As I am the one who brought up Sanders, I should respond to this.
Yes, Sanders bears a lot to blame, but no I am not just now saying that it is Sanders fault - I have said it for 8 months. In mid-March I said that Trump would be the next President and that Sanders - both the viciousness of his campaign against HC and the length of time of that vicious campaign as I knew that Sanders would not drop out until the end - would leave HC with lasting damage.
Trump was a terrible candidate who ran a terrible campaign. He spoke to an audience of rural voters and conspiracy nuts who felt (correctly) that they were neglected by the elites of both parties. The conspiracy nuts were neglected because what is believe is insane and at odds with reality. The rural voters were neglected because the solutions to their problems are inherently difficult to solve. Trump spoke of simple solutions. He will disappoint his followers.

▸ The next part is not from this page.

(118 atoms): 38 s on 16 vCPUs (AMD EPYC).", "optB88-vdW single point, with a search for lower electronic states (118 atoms): 30 s on 16 vCPUs (AMD EPYC).", "HSE06-D3(BJ) single point, with a search for lower electronic states (118 atoms): 13 s on one H200.", "ωB97M-V single point, with a search for lower electronic states (118 atoms): 24 s on one H200.", "rev-vdW-DF2 single point of a molecule in the DFT code, with a search for lower electronic states, 2 runs (2 to 5 atoms): 15 to 25 s each on 8 vCPUs (AMD EPYC).", "optB88-vdW single point of a molecule in the DFT code, with a search for lower electronic states, 2 runs (2 to 5 atoms): 11 to 25 s each on 8 vCPUs (AMD EPYC).", "HSE06-D3(BJ) single point of a molecule in the DFT code, with a search for lower electronic states, 2 runs (2 to 5 atoms): 14 to 31 s each on 8 vCPUs (AMD EPYC).", "ωB97M-V single point of a molecule in the DFT code, with a search for lower electronic states, 2 runs (2 to 5 atoms): 35 to 54 s each on 8 vCPUs (AMD EPYC).", "rev-vdW-DF2 single points on 4 structures in the DFT code, with a search for lower electronic states (123 atoms): 440 s on 16 vCPUs (AMD EPYC).", "optB88-vdW single points on 4 structures in the DFT code, with a search for lower electronic states (123 atoms): 148 s on 16 vCPUs (AMD EPYC).", "HSE06-D3(BJ) single points on 4 structures in the DFT code, with a search for lower electronic states (123 atoms): 59 s on one H100.", "ωB97M-V single points on 4 structures in the DFT code, with a search for lower electronic states (123 atoms): 114 s on one H100."]}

For HC to lose to such a terrible candidate took several reasons:
1) Sanders long and vicious campaign against her tanked her favourability rating and made people weary that she could be trusted (again from generally a net +20s to a net -15ish and she never recovered from that).
2) Wikileaks and the FBI hit her where she was most vulnerable. Trust. They didn't have much and if her favorability rating had not tanked earlier it would not have been as damaging.
3) She couldn't hit Trump with what would have been fatal to him. Nailing him on his constant lies and boorish behavior did nothing because that was what was expected of him. If a recent tax return could have been released showing that he was not the massively successful businessman he claims to be that would have been fatal.
4) The polls were underestimating Trump. Some sites were giving HC a 99% chance of winning which was clearly insane, and even 538s prediction of around 65% for HC seemed over-confident to me at the time. This allowed some voters who really did not want Trump to win and were planning on holding their noses to vote for Clinton (who they did not trust) to feel confident enough that it would not matter if they either did not vote or voted 3rd party.
5) Based on internal and public polls Clinton became over-confident in her chances of winning and shifted her campaign funds and events both to help the down-ballot races and to States which were not generally in the running for Democrats. She thought she had the possibility of a massive win instead of just concentrating on the safe win. The result is that she did better in those solidly Republican states like Georgia and Texas etc and ended up losing Wisconsin etc. She and her campaign realized they were over-confident in the last day or two and tried to scramble to save what they had previously considered safe seats. HC generally ran a good campaign, but trying for the big win, to give her a big mandate, was a massive mistake.